> Task to complete:
Up to and including the line with "gas-phase dissociative electron attachment e⁻ + AlMe2(vinyl)", reproduce the listing below exactly, beginning at its first line.
________________________________________
Calculated properties

gas-phase ion-pair dissociation e⁻ + CF3I → CF3⁺ + I⁻ + e⁻ | B2GP-PLYP-D3(BJ)//ωB97X-D3(BJ) (remark: not checked against measurements) | reaction threshold energy from thermochemistry at 0 K: 8.32 eV
gas-phase dissociative electron attachment e⁻ + AlMe2(vinyl) → AlMe(vinyl)⁻ + CH3 | B2GP-PLYP-D3(BJ)//ωB97X-D3(BJ) (remark: not checked against measurements) | reaction threshold energy from thermochemistry at 0 K: 2.54 eV
gas-phase ion-pair formation e⁻ + Sn(vinyl) → Sn⁺ + C2H3⁻ + e⁻ | ωB97M-V//ωB97X-D3(BJ) (remark: not checked against measurements) | reaction threshold energy from thermochemistry at 0 K: 8.99 eV
gas-phase dissociative ionization e⁻ + Mo(NtBu)F2 → MoF2⁺ + NtBu + 2 e⁻ | B2GP-PLYP-D3(BJ)//ωB97X-D3(BJ) (remark: not checked against measurements) | reaction threshold energy from thermochemistry at 0 K: 13.92 eV
Lu⁺ + Cl⁻ ion-pair channel in gas-phase electron–LuCl collisions | B2GP-PLYP-D3(BJ)//ωB97X-D3(BJ) (remark: not checked against measurements) | reaction threshold energy from thermochemistry at 0 K: 7.36 eV
the gas-phase dissociative ionization e⁻ + AsI2 → AsI + I⁺ + 2 e⁻ | PBE0-D3(BJ)//ωB97X-D3(BJ) (remark: not checked against measurements) | reaction threshold energy from thermochemistry at 0 K: 12.43 eV
gas-phase dissociative ionization e⁻ + SiH3Et → SiH3 + C2H5⁺ + 2 e⁻ | ωB97M-V//ωB97X-D3(BJ) (remark: not checked against measurements) | reaction threshold energy from thermochemistry at 0 K: 11.62 eV
gas-phase negative ion formation via e⁻ + MoO2S → MoO2⁻ + S | r2SCAN-D4//ωB97X-D3(BJ) (remark: not checked against measurements) | reaction threshold energy from thermochemistry at 0 K: 2.42 eV
the gas-phase dissociative ionization e⁻ + HfPhCl3 → HfCl3 + Ph⁺ + 2 e⁻ | r2SCAN-D4//ωB97X-D3(BJ) (remark: not checked against measurements) | reaction threshold energy from thermochemistry at 0 K: 11.87 eV
gas-phase dissociative electron attachment e⁻ + GaMe2(SiH3) → GaMe2 + SiH3⁻ | B2GP-PLYP-D3(BJ)//ωB97X-D3(BJ) (remark: not checked against measurements) | reaction threshold energy from thermochemistry at 0 K: 1.70 eV
gas-phase ion-pair formation e⁻ + GaCl(NEtMe) → Ga(NEtMe)⁺ + Cl⁻ + e⁻ | PBE0-D3(BJ)//ωB97X-D3(BJ) (remark: not checked against measurements) | reaction threshold energy from thermochemistry at 0 K: 6.23 eV
gas-phase dissociative electron attachment e⁻ + SiMe3(O2CH) → SiMe3 + O2CH⁻ | CCSD(T)//ωB97X-D3(BJ) (remark: not checked against measurements) | reaction threshold energy from thermochemistry at 0 K: 1.94 eV
gas-phase dissociative ionization e⁻ + PH2(SMe) → PH(SMe)⁺ + H + 2 e⁻ | ωB97M-V//ωB97X-D3(BJ) (remark: not checked against measurements) | reaction threshold energy from thermochemistry at 0 K: 10.71 eV
the gas-phase dissociative ionization e⁻ + SiMe3(NHtBu) → SiMe3 + NHtBu⁺ (rearranged) + 2 e⁻ | ωB97M-V//ωB97X-D3(BJ) (remark: not checked against measurements) | reaction threshold energy from thermochemistry at 0 K: 9.36 eV
gas-phase dissociative electron attachment e⁻ + SnMe2Br2 → SnMeBr2 + CH3⁻ | ωB97M-V//ωB97X-D3(BJ) (remark: not checked against measurements) | reaction threshold energy from thermochemistry at 0 K: 2.81 eV
the gas-phase dissociative electron attachment e⁻ + HfF4(SMe2) → HfF3(SMe2) + F⁻ | ωB97M-V//ωB97X-D3(BJ) (remark: not checked against measurements) | reaction threshold energy from thermochemistry at 0 K: 3.71 eV
gas-phase ion-pair formation e⁻ + InMe(OMe)2 → In(OMe)2⁻ + CH3⁺ + e⁻ | r2SCAN-D4//ωB97X-D3(BJ) (remark: not checked against measurements) | reaction threshold energy from thermochemistry at 0 K: 9.99 eV
gas-phase dissociative electron attachment e⁻ + GeCp(OH) → GeCp⁻ (rearranged) + OH | B2GP-PLYP-D3(BJ)//ωB97X-D3(BJ) (remark: not checked against measurements) | reaction threshold energy from thermochemistry at 0 K: 3.72 eV
the gas-phase ion-pair formation e⁻ + AsFCl2 → AsFCl⁺ + Cl⁻ + e⁻ | B2GP-PLYP-D3(BJ)//ωB97X-D3(BJ) (remark: not checked against measurements) | reaction threshold energy from thermochemistry at 0 K: 8.54 eV
reaction InH2(OH)(g) + e⁻ → InH(OH)⁺(g) + H(g) + 2e⁻ | CCSD(T)//ωB97X-D3(BJ) (remark: not checked against measurements) | reaction threshold energy from thermochemistry at 0 K: 10.06 eV
the gas-phase dissociative ionization e⁻ + C5Me5H → C5Me5⁺ + H + 2 e⁻, parent molecule: pentamethylcyclopentadiene | ωB97M-V//ωB97X-D3(BJ) | reaction threshold energy from thermochemistry at 0 K: 10.13 eV
gas-phase dissociative electron attachment e⁻ + TMDSO → CH3SiHOSiH(CH3)2⁻ + CH3, parent molecule: 1,1,3,3-tetramethyldisiloxane | CCSD(T)//ωB97X-D3(BJ) (remark: not checked against measurements) | reaction threshold energy from thermochemistry at 0 K: 2.77 eV
dissociative attachment of an electron to the isolated 1:1 pyridine adduct of SnH2 to give the SnH2⁻ anion and free pyridine, py: pyridine | r2SCAN-D4//ωB97X-D3(BJ) (remark: not checked against measurements) | reaction threshold energy from thermochemistry at 0 K: -0.34 eV
the gas-phase dissociative ionization e⁻ + YH(OEt)2 → Y(OEt)2 + H⁺ + 2 e⁻ | r2SCAN-D4//ωB97X-D3(BJ) (remark: not checked against measurements) | reaction threshold energy from thermochemistry at 0 K: 16.39 eV
gas-phase dissociative ionization e⁻ + C6H5I → C6H4I⁺ (SMILES Ic1[c]cccc1) + H + 2 e⁻, parent molecule: iodobenzene | PBE0-D3(BJ)//ωB97X-D3(BJ) | reaction threshold energy from thermochemistry at 0 K: 13.03 eV
gas-phase ion-pair dissociation e⁻ + SiClBrI → SiClBr⁺ + I⁻ + e⁻ | B2GP-PLYP-D3(BJ)//ωB97X-D3(BJ) (remark: not checked against measurements) | reaction threshold energy from thermochemistry at 0 K: 7.88 eV
gas-phase ion-pair dissociation e⁻ + MoHF4 → MoF4⁺ + H⁻ + e⁻ | B2GP-PLYP-D3(BJ)//ωB97X-D3(BJ) (remark: not checked against measurements) | reaction threshold energy from thermochemistry at 0 K: 10.65 eV
Ni(CO)2⁻ + PH3 channel of dissociative attachment to Ni(CO)2(PH3) in the gas phase | ωB97M-V//ωB97X-D3(BJ) (remark: not checked against measurements; the double hybrid and the other functionals disagree) | reaction threshold energy from thermochemistry at 0 K: 0.62 eV
gas-phase CO⁺ formation via e⁻ + RuI(CO)4 → RuI(CO)3 + CO⁺ + 2e⁻ | B2GP-PLYP-D3(BJ)//ωB97X-D3(BJ) (remark: not checked against measurements) | reaction threshold energy from thermochemistry at 0 K: 15.34 eV
gas-phase ion-pair formation e⁻ + ZnMe(CH2tBu) → Zn(CH2tBu)⁺ + CH3⁻ + e⁻ | ωB97M-V//ωB97X-D3(BJ) (remark: not checked against measurements) | reaction threshold energy from thermochemistry at 0 K: 9.82 eV
dissociative electron ionisation of an isolated IrOF2 molecule giving neutral IrF2, O⁺ and 2 outgoing electrons | ωB97M-V//ωB97X-D3(BJ) (remark: not checked against measurements; includes a large, rough spin-orbit shift) | reaction threshold energy from thermochemistry at 0 K: 17.64 eV
gas-phase dissociative ionization e⁻ + HfH(vinyl)3 → HfH(vinyl)2⁺ + C2H3 + 2 e⁻ | ωB97M-V//ωB97X-D3(BJ) (remark: not checked against measurements) | reaction threshold energy from thermochemistry at 0 K: 9.91 eV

DFT results

At the r2SCAN+rVV10 level, lanthanum- and scandium-doped Pca2_1 HfO₂ with the two dopants on 3.12% and 3.12% of the cation sites respectively and 1.56% of the O sites vacant for charge compensation (fully relaxed, single Hf₃₀LaScO₆₃ SQS) shows an effective coordination number around O of 3.4 and a mean bond length at O sites of 2.131 Å. At the r2SCAN+rVV10 level, Hf₀.₅Zr₀.₅O₂, tetragonal, S.G. P42/nmc, 6.25% of cation sites occupied by Ce (Hf₁₅Zr₁₅Ce₂O₆₄ SQS supercell, one configuration, matched to the polar phase's (001) plane at -2% biaxial strain, own lowest-energy orientation) shows an effective coordination number around O of 3.4 and a mean bond length at O sites of 2.152 Å. At the r2SCAN+rVV10 level, Hf₀.₅Zr₀.₅O₂:Sc (Pca2₁, 6.25% cation-site substitution, 1.56% of O sites vacant for charge balance) ((111) film, +3% biaxial strain, one Hf₁₅Zr₁₅Sc₂O₆₃ SQS) shows an effective coordination number around O of 3.3 and a mean bond length at O sites of 2.145 Å. At the r2SCAN+rVV10 level, Sr-doped tetragonal (P42/nmc) Hf₀.₇₅Zr₀.₂₅O₂ with Sr on 3.12% of cation sites and compensating vacancies on 1.56% of O sites (fully relaxed, single Hf₂₃Zr₈SrO₆₃ SQS) (remark: the tetragonal cell is distorted, and is tetragonal only on average) shows an effective coordination number around O of 3.4 and a mean bond length at O sites of 2.143 Å. According to r2SCAN+rVV10, polar orthorhombic (Pca21) ZrO2 with Mg on 3.12% of the cation sites and Ta on 6.25% of the cation sites (stress-free, one quasi-random Zr29Ta2MgO64 cell) has an effective coordination number around O of 3.4 and a mean bond length at O sites of 2.135 Å. According to r2SCAN+rVV10, tetragonal P42/nmc HfO₂ with Lu and Nb substituting 6.25% and 6.25% of the cations, respectively (fully relaxed, single Hf₂₈Lu₂Nb₂O₆₄ SQS) (remark: the tetragonal cell is distorted, and is tetragonal only on average) has an effective coordination number around O of 3.2 and a mean bond length at O sites of 2.125 Å. According to r2SCAN+rVV10, orthorhombic antipolar Hf₀.₅Zr₀.₅O₂ (space group No. 61, Pbca) containing lanthanum on 6.25% of its cation sites and charge-balancing oxygen vacancies on 1.56% of its O sites (Hf₁₅Zr₁₅La₂O₆₃ SQS supercell, one configuration, matched to the polar phase's (111) plane at -1% biaxial strain, own lowest-energy orientation) has an effective coordination number around O of 3.4 and a mean bond length at O sites of 2.137 Å. According to r2SCAN+rVV10, Ta/N co-substituted polar orthorhombic Hf₀.₅Zr₀.₅O₂, Ta at 6.25% of the cation sublattice and N at 3.12% of the anion sublattice (fully relaxed, single Hf₁₅Zr₁₅Ta₂O₆₂N₂ SQS) has an effective coordination number around O of 3.4, a mean bond length at O sites of 2.134 Å, an effective coordination number around N of 3.6 and a mean bond length at N sites of 2.100 Å. At the r2SCAN+rVV10 level, monoclinic (P21/c) Hf0.5Zr0.5O2 with Lu on 6.25% of the cation sites and compensating vacancies on 1.56% of the O sites (clamped to the polar phase's (111) plane at +2% biaxial strain, in its own lowest orientation, one quasi-random Hf15Zr15Lu2O63 cell) shows an effective coordination number around O of 3.4 and a mean bond length at O sites of 2.131 Å. At the r2SCAN+rVV10 level, Hf₀.₅Zr₀.₅O₂:Ba (Pca2₁, 6.25% cation-site substitution, 3.12% of O sites vacant for charge balance) ((111) film, +2% biaxial strain, one Hf₁₅Zr₁₅Ba₂O₆₂ SQS) (remark: the polar phase is strongly distorted) shows an effective coordination number around O of 3.2 and a mean bond length at O sites of 2.139 Å. At the r2SCAN+rVV10 level, monoclinic (P21/c) HfO2 with In on 3.12% of the cation sites and Ta on 3.12% of the cation sites (stress-free, one quasi-random Hf30InTaO64 cell) shows an effective coordination number around O of 3.4 and a mean bond length at O sites of 2.125 Å. According to r2SCAN+rVV10, monoclinic P21/c Hf₀.₅Zr₀.₅O₂ with 12.5% cation-site Bi doping and 3.12% of O sites vacant for charge compensation (fully relaxed, single Hf₁₄Zr₁₄Bi₄O₆₂ SQS) has an effective coordination number around O of 3.3 and a mean bond length at O sites of 2.136 Å. At the r2SCAN+rVV10 level, Hf₀.₅Zr₀.₅O₂:Y (Pca2₁, 6.25% cation-site substitution, 1.56% of O sites vacant for charge balance) ((111) film, -1% biaxial strain, one Hf₁₅Zr₁₅Y₂O₆₃ SQS) shows an effective coordination number around O of 3.4 and a mean bond length at O sites of 2.134 Å. At the r2SCAN+rVV10 level, polar orthorhombic Hf₀.₅Zr₀.₅O₂ doped with 6.25% Sc (cation-site basis) with both compensating (1.56%) and uncompensated (3.12%) vacancies on the O sites (fully relaxed, single Hf₁₅Zr₁₅Sc₂O₆₁ SQS) shows an effective coordination number around O of 3.4 and a mean bond length at O sites of 2.132 Å. At the r2SCAN+rVV10 level, tetragonal (P42/nmc) ZrO2 with Ga on 12.5% of the cation sites and Ta on 12.5% of the cation sites (stress-free, one quasi-random Zr24Ga4Ta4O64 cell) shows an effective coordination number around O of 2.9 and a mean bond length at O sites of 2.084 Å. According to r2SCAN+rVV10, nonpolar orthorhombic Pbcn Hf₀.₅Zr₀.₅O₂ co-doped with 3.12% Ta on the cation sublattice and 1.56% N on the anion sublattice (fully relaxed, single Zr₁₆Hf₁₅TaO₆₃N SQS) has an effective coordination number around O of 2.9, a mean bond length at O sites of 2.087 Å, an effective coordination number around N of 2.5 and a mean bond length at N sites of 2.004 Å.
DFT results

When tetragonal vanadium antimonide V₅Sb₄ (space group I4/m, No. 87) is calculated with r2SCAN+D3(BJ)+SOC, the N(E) within ~0.2 eV of EF is 0.665 states/eV per atom.
When the neutral Nb_Zr defect (site 1 of 3) in trigonal zirconium niobium aluminum carbide Zr₃NbAl₂C₂ (space group P3m1, No. 156) (supercell size: 32 atoms) is calculated with mBEEF, the N(E) within ~0.4 eV of EF is 0.361 states/eV per atom.
We ran DFT (r2SCAN) on tetragonal lutetium silver oxide LuAg₂O₄ (space group I4₁/a, No. 88) and found that its mean atomic volume is 12.2 Å³/atom.
When kieserite-type H₂NiSeO₅ is calculated with hybrid DFT (HSE06), the theoretical max. energy gap near EF is 4.826 eV, the theoretical HOMO-LUMO gap is 4.826 eV and the largest atomic spin magnetic moment is 1.750 Bohr magnetons.
We ran SevenNet-0 (machine-learned potential) on the neutral V_S defect (site 5 of 5) in trigonal ordered ZnS₀.₆₂₅Se₀.₁₂₅Te₀.₂₅ (space group P3m1, No. 156) (64-atom simulation cell, with respect to the elemental phases) and found that its formation enthalpy is 3.15 eV.
When the (110) surface of Ba2Sn3O8 (space group C2/m) (5.7 Å film) is calculated with DFT (r2SCAN), the electron affinity χ is 2.48 eV.
We ran vdW-DF-cx on BaCuPS4 (space group I-4) and found that its theoretical max. energy gap near EF is 2.115 eV and its theoretical HOMO-LUMO gap is 2.115 eV.
When orthorhombic Ti₂AgAu₃ intermetallic (space group Imma, No. 74) is calculated with PET-OMat-S (machine-learned potential), the mean atomic volume is 17.5 Å³/atom.
We ran DFT (r2SCAN) on the (100) face of tetragonal TaMo intermetallic (space group P4/nmm, No. 129) (slab thickness = 9.6 Å) and found that its work function is 3.84 eV.
When a sheet of VSnPtSe6 (space group Cm) (1 layer) is calculated with HSEsol, the theoretical VBM–CBM gap is 0.87 eV.
We ran PBEsol+DMFT on CuAu-type NiPt and found that its largest screened d-shell local moment in the paramagnetic phase is 0.306 Bohr magnetons and its largest instantaneous d-shell moment m_inst is 1.061 Bohr magnetons.
We ran DFT (r2SCAN) on the (101̄0) face of hexagonal manganese aluminum silicide MnAl₆Si₂ (space group P6̄2m, No. 189) (slab thickness = 11.8 Å) and found that its surface energy per unit area is 0.92 J/m^2.
When the Y_Sc defect in cubic LaScAl₂ intermetallic (space group Fm3̄m, No. 225) (sublattice concentration 1/8) is calculated with hybrid DFT (HSE06), the N(E) within ~0.4 eV of EF is 0.340 states/eV per atom.
When the neutral V_Mg defect (10-fold site) in hexagonal Mg₆AuBi₂ intermetallic (space group P6̄2m, No. 189) (27-atom simulation cell, with respect to the elemental phases) is calculated with DFT (LDA) (remark: doubtful: it includes the strain energy of another functional's geometry), the formation enthalpy is 1.42 eV.
When a neutral Zr vacancy (5-fold site) in Zr5Sb3Se (space group P63/mcm) (36-atom cell) is calculated with DFT (r2SCAN), the mean outward displacement of first-shell atoms from the defect site is -0.064 angstrom and the maximum host-atom displacement Δr_max is 0.154 angstrom.
We ran AM05 on CrSn2 (space group Fddd) (remark: not the ground state) and found that its magnetic moment per atom is 0.92 μ_B/atom.
When a neutral Te vacancy (site 2 of 2) in TlAsTe2 (space group R3m) (28-atom cell) is calculated with DFT (r2SCAN), the mean outward displacement of first-shell atoms from the defect site is 0.252 angstrom and the maximum host-atom displacement Δr_max is 0.313 angstrom.
We ran DFT (r2SCAN) on the (010) face of orthorhombic NbCoAl intermetallic (space group Pnma, No. 62) (slab thickness = 3.9 Å) and found that its average nearest-neighbor distance is 2.385 angstrom, its slab thickness between the outermost nuclei is 2.414 angstrom and its shortest interatomic contact is 2.333 angstrom.
We ran hybrid DFT (HSE06) on 3C-gallium(III) phosphide and found that its theoretical max. energy gap near EF is 2.259 eV and its theoretical HOMO-LUMO gap is 2.259 eV. In the lab, GaP (F-43m) shows a band gap of 2.26 eV (cubic, 300 K).
When the (010) surface of MgHg4SeTe4 (space group Imm2) (6.8 Å film) is calculated with DFT (r2SCAN), the average nearest-neighbor distance is 2.730 angstrom, the slab thickness between the outermost nuclei is 5.108 angstrom and the shortest interatomic contact is 2.528 angstrom.
When tetragonal plutonium oxychloride (space group P4/nmm, No. 129) is calculated with MS1, the largest atomic spin magnetic moment is 5.044 Bohr magnetons.
When a neutral B vacancy (site 1 of 2) in Ga4B2As5Sb (space group P3m1) (36-atom cell, from the pure elements) is calculated with DFT (LDA) (remark: doubtful: it includes the strain energy of another functional's geometry), the formation enthalpy is 0.53 eV.
We ran DFT (r2SCAN) on the Cu_Sn defect (site 1 of 2) in tetragonal cadmium tin telluride CdSn₃Te₄ (space group P4/mmm, No. 123) (sublattice concentration 1/12) and found that its N(E) within ~0.4 eV of EF is 0.254 states/eV per atom.
When the (010) face of orthorhombic NaSr₃Sb₂H (space group Immm, No. 71) (slab thickness = 12.2 Å) is calculated with HISS+SOC (remark: doubtful: it includes the strain energy of another functional's geometry), the surface energy per unit area is 0.69 J/m^2.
orthorhombic InAlAsP [Pmm2] by PET-OMat-S (machine-learned potential) → lowest optical phonon frequency at Γ (imaginary shown as negative) 79.15 cm^-1
monoclinic indium monoselenide [C2/m], +1.2% (001) biaxial strain by PBE+D3(BJ) → lowest optical phonon frequency at Γ (imaginary shown as negative) 46.56 cm^-1
tetragonal ScZn2 [I4/mmm] by PET-OMAD-S (machine-learned potential) → lowest optical phonon frequency at Γ (imaginary shown as negative) 155.1 cm^-1
trigonal silica (SiO2) [P3121], +2.4% (0001) biaxial strain by DFT (PBEsol) → lowest optical phonon frequency at Γ (imaginary shown as negative) 105.9 cm^-1, average high-frequency dielectric constant 2.436, mean long-wavelength refractive index 1.561, Δn (ne − no) 0.001; vs measured: unstrained SiO2 (quartz (amethyst), P3121): size of the birefringence 0.009 (single crystal); unstrained SiO2 (quartz, P3121): refractive index 1.552 (single crystal, at 515 nm); unstrained SiO2 (α-quartz, P3121): electronic permittivity 2.4
hexagonal zinc telluride [P63mc] by DFT (PBE) → lowest optical phonon frequency at Γ (imaginary shown as negative) 42.56 cm^-1
alpha-cesium lead iodide [Pm-3m], at 0.5 GPa by DFT-LDA → lowest optical phonon frequency at Γ (imaginary shown as negative) -28.68 cm^-1
TaSe2, sheet, +0.75% uniaxial strain along a shortest lattice vector by DFT (PBEsol) → lowest optical phonon frequency at Γ (imaginary shown as negative) 134.4 cm^-1
rhombohedral CuGaSTe [R3m], +2% strain along the [0001] axis, no transverse cell relaxation by DFT (PBEsol) → lowest optical phonon frequency at Γ (imaginary shown as negative) 50.91 cm^-1
cubic GeSi7 [P-43m], -0.75% (001) biaxial strain by PET-OMat-S (machine-learned potential) → lowest optical phonon frequency at Γ (imaginary shown as negative) 122.7 cm^-1
hexagonal HfZr [P-6m2], (0001) biaxial strain, ε∥ = +2%, ε⊥ = 0 by DFT-LDA → lowest optical phonon frequency at Γ (imaginary shown as negative) 76.96 cm^-1
trigonal SnCSi [P3m1] by PET-OMAD-S (machine-learned potential) → lowest optical phonon frequency at Γ (imaginary shown as negative) -273.4 cm^-1
orthorhombic CuBiCl4 [Cmmm] by r2SCAN meta-GGA → lowest optical phonon frequency at Γ (imaginary shown as negative) 17.64 cm^-1
half-Heusler TaFeSb [F-43m], -0.5% (001) biaxial strain by DFT (PBEsol) → lowest optical phonon frequency at Γ (imaginary shown as negative) 181.9 cm^-1, average high-frequency dielectric constant 20.90, mean long-wavelength refractive index 4.571
monoclinic RuNbN2 [P2/m] by PET-OMat-S (machine-learned potential) → lowest optical phonon frequency at Γ (imaginary shown as negative) -226.1 cm^-1
tetragonal BaAg2O2 [I41/amd] by MACE-MPA-0 (machine-learned potential) → lowest optical phonon frequency at Γ (imaginary shown as negative) -50.57 cm^-1
orthorhombic Ta2NbVO10 [Pmm2] by PET-OMat-S+D3(BJ) (machine-learned potential) → lowest optical phonon frequency at Γ (imaginary shown as negative) -430.8 cm^-1
tetragonal NiMo [P4/mmm] by SevenNet-l3i5 (machine-learned potential) → lowest optical phonon frequency at Γ (imaginary shown as negative) 137.5 cm^-1
wurtzite aluminum antimonide [P63mc] by RPBE+D3 → lowest optical phonon frequency at Γ (imaginary shown as negative) 46.64 cm^-1
tetragonal NbZrTi2O8 [I-4m2] by MACE-MPA-0 (machine-learned potential) → lowest optical phonon frequency at Γ (imaginary shown as negative) 101.2 cm^-1
tetragonal Na3ScF2Cl4 [I4/mmm] by PET-MAD-S 1.6 (machine-learned potential) → lowest optical phonon frequency at Γ (imaginary shown as negative) -59.32 cm^-1
orthorhombic FeCo2Ni [Cmmm] by DFT (PBE) → lowest optical phonon frequency at Γ (imaginary shown as negative) 125.0 cm^-1
tetragonal CaLa4ZnSe8 [I-4] by PET-OMat-S (machine-learned potential) → lowest optical phonon frequency at Γ (imaginary shown as negative) -26.42 cm^-1
SrNbO3 [Pm-3m], on the lattice of SrTiO3 by DFT (PBEsol) → lowest optical phonon frequency at Γ (imaginary shown as negative) 131.2 cm^-1
t-tellurium, -1.5% (0001) biaxial strain by PBEsol+D3 → lowest optical phonon frequency at Γ (imaginary shown as negative) 67.59 cm^-1
Y3LuSi6N8O6 [Cm] by MACE-MPA-0 (machine-learned potential) → lowest optical phonon frequency at Γ (imaginary shown as negative) 64.04 cm^-1
GaAlSb2 [C2/m] by PET-OMAD-S (machine-learned potential) → lowest optical phonon frequency at Γ (imaginary shown as negative) -32.90 cm^-1
CrWN2 [P-3m1] by DFT (PBEsol) (remark: doubtful) → lowest optical phonon frequency at Γ (imaginary shown as negative) 171.9 cm^-1
wurtzite silicon carbide, input structure: wurtzite (B4) by DFT (PBEsol) → lowest optical phonon frequency at Γ (imaginary shown as negative) 253.2 cm^-1, average high-frequency dielectric constant 7.144, mean long-wavelength refractive index 2.673, Δn (ne − no) 0.071; vs measured: electronic permittivity 6.84 (along c, long-wavelength limit of Cauchy fit to measured indices), refractive index 2.6686 (2H, at 500 nm); SiC (α (4H or 6H)): size of the birefringence 0.043 (single crystal, at 589 nm)
rhombohedral dysprosium orthogallate (DyGaO3) [R3c] by MACE-MPA-0 (machine-learned potential) → lowest optical phonon frequency at Γ (imaginary shown as negative) 117.0 cm^-1
rhombohedral In3Ga4Sb2As5 [R3m] by PET-OMAD-S (machine-learned potential) → lowest optical phonon frequency at Γ (imaginary shown as negative) 23.75 cm^-1
TiO2 [P3221], -0.8% biaxial strain in the (0001) plane by PET-OMAD-S (machine-learned potential) → lowest optical phonon frequency at Γ (imaginary shown as negative) 25.44 cm^-1
Cu2Al3 [P-3m1] by r2SCAN meta-GGA → lowest optical phonon frequency at Γ (imaginary shown as negative) 129.7 cm^-1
________________________________________
> Solution to this problem:
Calculated properties

gas-phase ion-pair dissociation e⁻ + CF3I → CF3⁺ + I⁻ + e⁻ | B2GP-PLYP-D3(BJ)//ωB97X-D3(BJ) (remark: not checked against measurements) | reaction threshold energy from thermochemistry at 0 K: 8.32 eV
gas-phase dissociative electron attachment e⁻ + AlMe2(vinyl) → AlMe(vinyl)⁻ + CH3 | B2GP-PLYP-D3(BJ)//ωB97X-D3(BJ) (remark: not checked against measurements) | reaction threshold energy from thermochemistry at 0 K: 2.54 eV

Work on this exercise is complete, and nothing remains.